The idea of being loyal to your nation becomes more important and there is a rise of patriotism and nationalism. This is a departure from the universalism of the middle ages which is embodied in the philosophical idea of Christendom. This departure emerges in the writings of the period which now emphasize national and secular interests rather than focusing more exclusively on religious interests.
Renaissance Social Classes
As the class system of the Medieval period begins to break down, there is a the rise of a Middle class. Instead of stricter divisions of clergy, nobility, and peasants, society now has a rapidly growing middle class of merchants, businessmen, and professional people.
There is more fluidity of social classes and people, with hard work and the favor of people in authority, can distinguish themselves and raise their social standing with more ease than was possible before.
Renaissance Science and Education
The beginning of the scientific method emerges amongst alchemists of the period, who have a desire to understand the nature of the world and how it works. Misconceptions still abound, but through observation, experimentation, and study, new theories emerge.
In education, this world and its beauty are given more emphasis than before. Secular writing and art expand, and there is an increase in the number of schools and books available which allow more individuals, including members of the new middle class, the benefit of education. There is still no national system of education, however, and the economic status of the individual determines the opportunities for learning and education.
The renaissance was an age in which there was a renewed interest in exploration and discovery. The great voyages of discovery by sailors like Columbus and Magellan provide for a new knowledge of the world which leads to the development of more accurate maps.
The Renaissance Individual
During the renaissance, the individual becomes more important than ever before. People gain increased rights as individual human beings.
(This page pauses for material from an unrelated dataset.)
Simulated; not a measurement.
{"formula": "Rb3Mn2Cl7", "space_group": "I4/mmm", "property": "Raman spectrum", "method": {"name": "harmonic modes at Γ, from force constants by displacements in r²SCAN+U+rVV10, and Raman tensors by perturbation theory in PBEsol, with Placzek's formula for a powder's areas at 532 nm and 300 K, off resonance", "program": "The DFT code, with our own scripts for the modes, their symmetries and their areas", "known_error": "In our tests on 11 magnets with a gap, ten of them with a U, half of 62 measured Raman lines were met within 1.2%, and nine in ten within 3.8%."}, "notes": ["Strongest means of largest area. Widths aren't calculated, and a narrow line may stand taller.", "At third order the DFT code takes a magnet only in a GGA without a U, whose gap is usually far too narrow, and the response may then be several times too large. So the lines' areas, the permittivity and any longitudinal frequency are unsettled, and nothing that rests on them counts as a value.", "Only a few kinds of bond are examined in naming a mode's motion, so it may also stretch others.", "The magnetic order has less symmetry than the atoms, and the modes are averaged over its domains, so any splitting that it causes is left out.", "Scattering by magnons is left out.", "The remaining notes are on the crystal's structure and ground state.", "In our tests on five chlorides and bromides, the gap in r²SCAN with a U was up to 1.5 eV too narrow.", "r²SCAN+U+rVV10 can choose the wrong magnetic order, or give one to a crystal that really has none."], "caution": "Some of these results are doubtful; see the notes after them.", "structure": {"cell": {"a": 5.03, "c": 26.048}, "sites": [["Rb", "2a", 0, 0, 0], ["Rb", "4e", 0, 0, 0.1815], ["Mn", "4e", 0, 0, 0.4015], ["Cl", "2b", 0, 0, 0.5], ["Cl", "4e", 0, 0, 0.3057], ["Cl", "8g", 0, 0.5, 0.0947]], "relaxed_in": "r²SCAN+U+rVV10 (U = 1.7 eV on Mn)", "starting_structure": "a calculated one from the Materials Project"}, "values": {"lines_allowed_by_symmetry": 10, "strongest_line_cm-1": null, "strongest_line_percent_of_area": null, "strongest_line_efficiency_1e-9_per_cm_per_sr": null, "total_efficiency_1e-9_per_cm_per_sr": null, "lines": [{"frequency_cm-1": 37, "symmetry": "Eg", "area_percent_of_strongest": null, "kinetic_energy_and_motion": "Rb 57%, Cl 30%"}, {"frequency_cm-1": 73, "symmetry": "Eg", "area_percent_of_strongest": null, "kinetic_energy_and_motion": "Rb 40%, Cl 36%, Mn 24%"}, {"frequency_cm-1": 82, "symmetry": "A1g", "area_percent_of_strongest": null, "kinetic_energy_and_motion": "Rb 80%, Cl 19%"}, {"frequency_cm-1": 97, "symmetry": "Eg", "area_percent_of_strongest": null, "kinetic_energy_and_motion": "Cl 87%"}, {"frequency_cm-1": 106, "symmetry": "A1g", "area_percent_of_strongest": null, "kinetic_energy_and_motion": "Cl 46%, Mn 42%"}, {"frequency_cm-1": 111, "symmetry": "B1g", "area_percent_of_strongest": null, "kinetic_energy_and_motion": "Cl 100%"}, {"frequency_cm-1": 120, "symmetry": "Eg", "area_percent_of_strongest": null, "kinetic_energy_and_motion": "Cl 64%, Mn 34%"}, {"frequency_cm-1": 163, "symmetry": "A1g", "area_percent_of_strongest": null, "kinetic_energy_and_motion": "Cl 73%, Mn 20%"}, {"frequency_cm-1": 249, "symmetry": "A1g", "area_percent_of_strongest": null, "kinetic_energy_and_motion": "Cl 62%, Mn 37%; stretches Mn–Cl"}, {"frequency_cm-1": 254, "symmetry": "Eg", "area_percent_of_strongest": null, "kinetic_energy_and_motion": "Cl 83%, Mn 17%; stretches Mn–Cl"}], "optical_modes_by_where_symmetry_allows_them": {"Raman": "4A1g + B1g + 5Eg", "infrared": "5A2u + 6Eu", "neither Raman nor infrared": "B2u"}, "mean_electronic_permittivity_in_PBEsol": null}, "ground_state": {"method": "r²SCAN+U+rVV10", "program": "dft", "energy_above_hull_meV_per_atom": 0, "magnetic_order": "antiferromagnetic"}, "notes_on_the_results": {"notes": ["Its lines under 50 cm⁻¹ aren't counted among the strongest, in the shares or in the efficiencies. They lie close to the laser's own line, and their areas go nearly as the inverse square of an unsure frequency. As calculated, and in percent of the strongest line above 50 cm⁻¹, the area is under 1 at 37 cm⁻¹.", "By the unsettled areas, the line of largest area above 50 cm⁻¹, at 73 cm⁻¹ and of symmetry Eg, has an efficiency of 18.8 × 10⁻⁹ per cm and steradian, and 28% of the area of all the lines above 50 cm⁻¹. Together, they have 67.9 × 10⁻⁹ per cm and steradian.", "The line at 249 cm⁻¹ is 91% as strong as the strongest, so a small error could make them change places.", "For the three strongest lines above 50 cm⁻¹ by the unsettled areas, the sites with at least 15% of the kinetic energy are: Rb2 (40%), Mn (24%) and Cl2 (23%) in the Eg line at 73 cm⁻¹; Cl2 (62%) and Mn (37%) in the A1g line at 249 cm⁻¹; Rb2 (80%) and Cl3 (18%) in the A1g line at 82 cm⁻¹. An element's sites are numbered in the structure's order.", "The Raman tensors hadn't quite settled with the k-points and the real-space grids. The DFT code bounds their error by 15% of the largest entry, and a strength goes as their square.", "With a least direct gap of only 2.46 eV in PBEsol, the Raman strengths are rough, and in our test a gap of 1.2 eV gave ZnO the wrong strongest line. They grow fast as a gap narrows, so any error in the gap shows in them, and a laser of 2.33 eV that is near the real gap, or above it, gives other strengths, by resonance.", "A separate calculation of its harmonic spectrum, by frozen waves, found no imaginary mode at its own wavevectors.", "The remaining notes are on the crystal's structure and ground state.", "Learned potentials relaxed some other structures of this formula and put them higher, and DFT didn't calculate them, so one may still be lower."]}, "run_times": {"this_property": ["r²SCAN+U+rVV10 finite-difference Γ-point phonons with their ground state (24 atoms, 24 k-points, spin-polarised): 6.8 min on 16 vCPUs (AMD EPYC).", "PBEsol single point, 2 runs (24 atoms, 24 k-points, spin-polarised): 26 to 29 s each on 4 vCPUs (Intel Xeon).", "PBEsol single point (24 atoms, 64 k-points, spin-polarised): 31 s on 16 vCPUs (Intel Xeon).", "PBEsol DFPT Raman tensors and χ⁽²⁾ with their ground state (24 atoms, 20 k-points, 192-point k-mesh for the field's response in a reduced basis, spin-polarised): 82 min on 32 vCPUs (Intel Xeon).", "PBEsol single point with band energies, 2 runs (24 atoms, 64 k-points, spin-polarised): 24 s (bands at 30 k-points) and 42 s (bands at 40 k-points) on 16 vCPUs (Intel Xeon).", "Together these used 46 vCPU-hours."]}}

Humanism is often associated with the renaissance. Though this term is often given anti-religious overtones, humanism does not imply a disbelief in God. Humanism simply gives more emphasis to life and to this world. Emphasis begins to be placed on human things rather than spiritual or other worldly issues. Humanism teaches that humans have worth as individuals and have potential and capabilities which they should work to develop so that they may achieve and understand as much in the world around them as possible. The common term Renaissance Man is related this humanist idea: that we should try to be all we can.